▸ WHAT TO WORK ON
Using the text below about hunger in Gaza, answer these questions:
(a) What does Hamza wave like a weapon?
(b) What is the next day's only meal, and how many family members share it?
(c) For how many days has none of them tasted bread?

▸ EXTRACT PROVIDED
↓

Gaza is starving: "Why are they starving us?"

The sand scorches under the scorching sun at Al Mawasi camp, but three-year-old Hamza barely notices. His tiny hands squeeze handfuls of earth, which he throws at his mother as he waves a palm frond like a weapon. “ I’m hungry, I want food! ” he cries in broken Arabic, his voice cracking with desperation.
Wafa Mohammed kneels beside her youngest son as she watches him collapse from exhaustion . The boy's outburst will continue from that afternoon until the next day's only meal: a few spoonfuls of lentils shared among six family members. For 11 days, none of them has tasted bread, a staple food that became the pillar of subsistence when other foods became scarce. Now, there is no flour, so bread has disappeared completely.

↑

▸ SUPPLIED RECORDS
↓

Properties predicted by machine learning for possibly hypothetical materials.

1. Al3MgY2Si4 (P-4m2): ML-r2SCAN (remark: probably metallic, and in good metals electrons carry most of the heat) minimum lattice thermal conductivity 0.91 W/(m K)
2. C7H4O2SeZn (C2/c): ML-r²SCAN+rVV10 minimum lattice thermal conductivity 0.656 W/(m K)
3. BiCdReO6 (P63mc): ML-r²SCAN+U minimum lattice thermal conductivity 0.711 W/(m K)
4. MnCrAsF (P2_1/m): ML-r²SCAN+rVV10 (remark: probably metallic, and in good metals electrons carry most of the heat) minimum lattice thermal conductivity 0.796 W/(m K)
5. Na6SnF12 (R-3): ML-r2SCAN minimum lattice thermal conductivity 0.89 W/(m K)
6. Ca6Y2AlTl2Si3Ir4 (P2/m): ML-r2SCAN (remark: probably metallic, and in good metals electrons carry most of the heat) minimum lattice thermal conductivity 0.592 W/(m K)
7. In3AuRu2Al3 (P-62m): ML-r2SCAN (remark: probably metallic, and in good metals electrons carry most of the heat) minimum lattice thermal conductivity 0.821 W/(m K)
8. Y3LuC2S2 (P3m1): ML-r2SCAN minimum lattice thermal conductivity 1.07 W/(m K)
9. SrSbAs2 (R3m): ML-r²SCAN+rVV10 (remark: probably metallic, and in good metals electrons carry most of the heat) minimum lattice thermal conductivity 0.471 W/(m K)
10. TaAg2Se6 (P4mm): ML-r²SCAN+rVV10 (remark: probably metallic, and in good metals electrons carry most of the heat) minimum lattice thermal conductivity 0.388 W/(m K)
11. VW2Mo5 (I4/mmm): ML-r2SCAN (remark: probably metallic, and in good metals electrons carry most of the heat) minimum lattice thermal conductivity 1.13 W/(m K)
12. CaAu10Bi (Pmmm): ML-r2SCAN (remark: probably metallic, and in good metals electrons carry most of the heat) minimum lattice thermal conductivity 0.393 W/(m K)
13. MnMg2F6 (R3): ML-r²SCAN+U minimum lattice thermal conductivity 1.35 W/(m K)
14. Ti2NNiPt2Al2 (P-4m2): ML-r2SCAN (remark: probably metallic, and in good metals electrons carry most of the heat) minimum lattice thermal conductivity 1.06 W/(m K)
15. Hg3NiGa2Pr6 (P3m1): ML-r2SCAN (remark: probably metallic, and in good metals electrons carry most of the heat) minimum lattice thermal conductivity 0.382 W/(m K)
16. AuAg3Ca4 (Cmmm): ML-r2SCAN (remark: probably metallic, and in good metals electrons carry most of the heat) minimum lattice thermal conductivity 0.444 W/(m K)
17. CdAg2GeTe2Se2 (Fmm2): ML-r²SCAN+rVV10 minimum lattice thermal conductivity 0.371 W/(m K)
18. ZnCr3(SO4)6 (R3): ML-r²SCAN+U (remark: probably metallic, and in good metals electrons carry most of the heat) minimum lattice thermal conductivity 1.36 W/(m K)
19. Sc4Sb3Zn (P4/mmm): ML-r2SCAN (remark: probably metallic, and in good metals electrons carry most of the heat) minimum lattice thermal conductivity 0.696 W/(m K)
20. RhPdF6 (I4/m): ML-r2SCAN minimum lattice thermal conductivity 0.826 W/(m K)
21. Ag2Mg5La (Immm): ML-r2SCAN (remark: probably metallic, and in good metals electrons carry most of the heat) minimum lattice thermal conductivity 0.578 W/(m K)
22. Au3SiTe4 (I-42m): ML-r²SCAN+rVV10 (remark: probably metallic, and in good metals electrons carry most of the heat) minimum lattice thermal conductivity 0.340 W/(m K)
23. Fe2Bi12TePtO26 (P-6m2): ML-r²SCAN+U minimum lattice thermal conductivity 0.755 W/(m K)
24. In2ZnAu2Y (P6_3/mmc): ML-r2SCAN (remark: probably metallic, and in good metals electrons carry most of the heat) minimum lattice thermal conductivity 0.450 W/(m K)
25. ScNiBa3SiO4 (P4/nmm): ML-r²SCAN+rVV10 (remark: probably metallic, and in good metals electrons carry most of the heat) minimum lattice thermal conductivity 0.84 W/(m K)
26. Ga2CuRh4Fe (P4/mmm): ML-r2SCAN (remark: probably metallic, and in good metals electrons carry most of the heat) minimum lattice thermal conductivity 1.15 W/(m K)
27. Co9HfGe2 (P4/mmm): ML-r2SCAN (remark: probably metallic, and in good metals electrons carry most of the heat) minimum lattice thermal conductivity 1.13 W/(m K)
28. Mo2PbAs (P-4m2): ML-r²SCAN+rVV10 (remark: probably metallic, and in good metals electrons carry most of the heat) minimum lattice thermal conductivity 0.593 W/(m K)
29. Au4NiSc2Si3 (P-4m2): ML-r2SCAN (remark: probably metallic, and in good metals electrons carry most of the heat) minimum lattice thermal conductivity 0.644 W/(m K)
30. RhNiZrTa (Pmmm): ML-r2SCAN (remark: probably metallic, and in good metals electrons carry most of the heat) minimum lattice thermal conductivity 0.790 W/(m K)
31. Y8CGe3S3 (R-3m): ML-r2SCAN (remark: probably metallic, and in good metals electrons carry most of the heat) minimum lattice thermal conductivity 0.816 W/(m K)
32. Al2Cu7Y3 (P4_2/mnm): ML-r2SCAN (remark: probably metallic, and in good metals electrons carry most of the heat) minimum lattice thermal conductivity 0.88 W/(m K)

↑
↓

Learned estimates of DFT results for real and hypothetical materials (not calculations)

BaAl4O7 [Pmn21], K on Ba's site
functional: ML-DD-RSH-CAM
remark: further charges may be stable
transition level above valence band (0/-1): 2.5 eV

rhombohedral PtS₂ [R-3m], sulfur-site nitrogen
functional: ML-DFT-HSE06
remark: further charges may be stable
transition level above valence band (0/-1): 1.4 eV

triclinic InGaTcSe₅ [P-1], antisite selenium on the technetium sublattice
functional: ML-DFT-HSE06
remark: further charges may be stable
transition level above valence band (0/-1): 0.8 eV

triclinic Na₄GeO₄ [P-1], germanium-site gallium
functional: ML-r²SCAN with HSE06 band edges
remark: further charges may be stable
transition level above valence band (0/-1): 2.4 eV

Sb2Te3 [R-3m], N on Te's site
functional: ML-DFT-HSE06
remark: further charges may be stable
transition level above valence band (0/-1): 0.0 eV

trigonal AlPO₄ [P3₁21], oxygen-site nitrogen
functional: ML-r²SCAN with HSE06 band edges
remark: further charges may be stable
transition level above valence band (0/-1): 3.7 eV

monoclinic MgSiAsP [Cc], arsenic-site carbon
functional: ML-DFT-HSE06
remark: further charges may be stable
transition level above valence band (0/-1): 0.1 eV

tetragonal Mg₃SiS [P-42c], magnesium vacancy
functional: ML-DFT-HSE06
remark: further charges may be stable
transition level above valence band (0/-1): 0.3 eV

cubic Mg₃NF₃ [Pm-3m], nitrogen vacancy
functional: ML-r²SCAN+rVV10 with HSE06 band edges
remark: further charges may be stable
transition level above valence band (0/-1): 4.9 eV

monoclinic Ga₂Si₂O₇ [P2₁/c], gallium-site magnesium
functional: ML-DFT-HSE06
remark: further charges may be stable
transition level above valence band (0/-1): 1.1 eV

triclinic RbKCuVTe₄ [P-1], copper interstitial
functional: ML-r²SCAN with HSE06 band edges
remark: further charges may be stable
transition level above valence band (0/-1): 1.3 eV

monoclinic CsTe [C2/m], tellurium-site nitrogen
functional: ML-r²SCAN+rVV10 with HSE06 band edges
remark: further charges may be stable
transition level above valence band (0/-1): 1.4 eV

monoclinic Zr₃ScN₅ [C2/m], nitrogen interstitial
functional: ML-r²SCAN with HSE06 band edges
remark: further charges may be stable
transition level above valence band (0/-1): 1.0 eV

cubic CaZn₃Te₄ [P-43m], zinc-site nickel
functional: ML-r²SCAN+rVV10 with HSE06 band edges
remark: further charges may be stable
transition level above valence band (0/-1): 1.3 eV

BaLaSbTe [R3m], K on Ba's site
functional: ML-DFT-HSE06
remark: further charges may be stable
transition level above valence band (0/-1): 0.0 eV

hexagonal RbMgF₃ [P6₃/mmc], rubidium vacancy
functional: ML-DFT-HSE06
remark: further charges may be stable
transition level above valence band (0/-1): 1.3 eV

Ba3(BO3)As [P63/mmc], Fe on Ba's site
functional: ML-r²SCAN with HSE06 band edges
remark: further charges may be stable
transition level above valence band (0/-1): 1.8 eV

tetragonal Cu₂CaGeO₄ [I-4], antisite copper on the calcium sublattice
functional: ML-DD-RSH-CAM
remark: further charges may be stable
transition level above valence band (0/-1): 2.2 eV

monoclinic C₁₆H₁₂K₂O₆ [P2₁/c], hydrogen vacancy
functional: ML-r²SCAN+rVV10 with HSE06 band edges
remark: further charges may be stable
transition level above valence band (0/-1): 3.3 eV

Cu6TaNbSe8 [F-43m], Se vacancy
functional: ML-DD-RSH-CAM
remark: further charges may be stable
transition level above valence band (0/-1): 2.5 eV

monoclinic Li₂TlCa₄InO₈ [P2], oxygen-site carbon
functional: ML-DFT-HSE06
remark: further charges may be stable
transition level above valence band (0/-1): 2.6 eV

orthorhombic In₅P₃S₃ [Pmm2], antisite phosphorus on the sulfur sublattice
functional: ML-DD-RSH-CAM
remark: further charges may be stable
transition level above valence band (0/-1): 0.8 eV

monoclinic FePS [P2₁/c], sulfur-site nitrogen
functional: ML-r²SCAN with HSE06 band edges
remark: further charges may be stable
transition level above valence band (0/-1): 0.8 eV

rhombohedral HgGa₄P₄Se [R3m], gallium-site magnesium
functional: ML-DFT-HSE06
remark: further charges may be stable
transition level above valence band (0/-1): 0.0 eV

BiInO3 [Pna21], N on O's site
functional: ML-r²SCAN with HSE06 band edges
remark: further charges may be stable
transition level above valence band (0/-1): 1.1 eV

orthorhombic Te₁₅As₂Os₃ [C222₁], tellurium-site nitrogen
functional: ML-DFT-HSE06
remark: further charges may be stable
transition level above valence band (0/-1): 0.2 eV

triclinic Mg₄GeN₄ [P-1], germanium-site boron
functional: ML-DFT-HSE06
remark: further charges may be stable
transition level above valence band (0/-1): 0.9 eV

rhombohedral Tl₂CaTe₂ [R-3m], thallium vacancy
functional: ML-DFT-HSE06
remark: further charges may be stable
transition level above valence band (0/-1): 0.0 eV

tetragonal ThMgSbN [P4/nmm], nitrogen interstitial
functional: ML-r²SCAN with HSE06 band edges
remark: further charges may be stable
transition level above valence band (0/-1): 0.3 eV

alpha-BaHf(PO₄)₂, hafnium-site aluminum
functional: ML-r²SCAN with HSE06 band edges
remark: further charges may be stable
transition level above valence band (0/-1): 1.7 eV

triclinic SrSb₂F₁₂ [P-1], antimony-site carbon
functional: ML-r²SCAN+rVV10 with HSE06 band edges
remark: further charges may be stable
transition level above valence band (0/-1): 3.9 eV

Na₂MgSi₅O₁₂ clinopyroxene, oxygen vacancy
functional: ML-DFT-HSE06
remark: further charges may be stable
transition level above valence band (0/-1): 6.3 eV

↑

▸ ANSWER SECTION
(a) A palm frond.
(b) A few spoonfuls of lentils, shared among six family members.
(c) 11 days.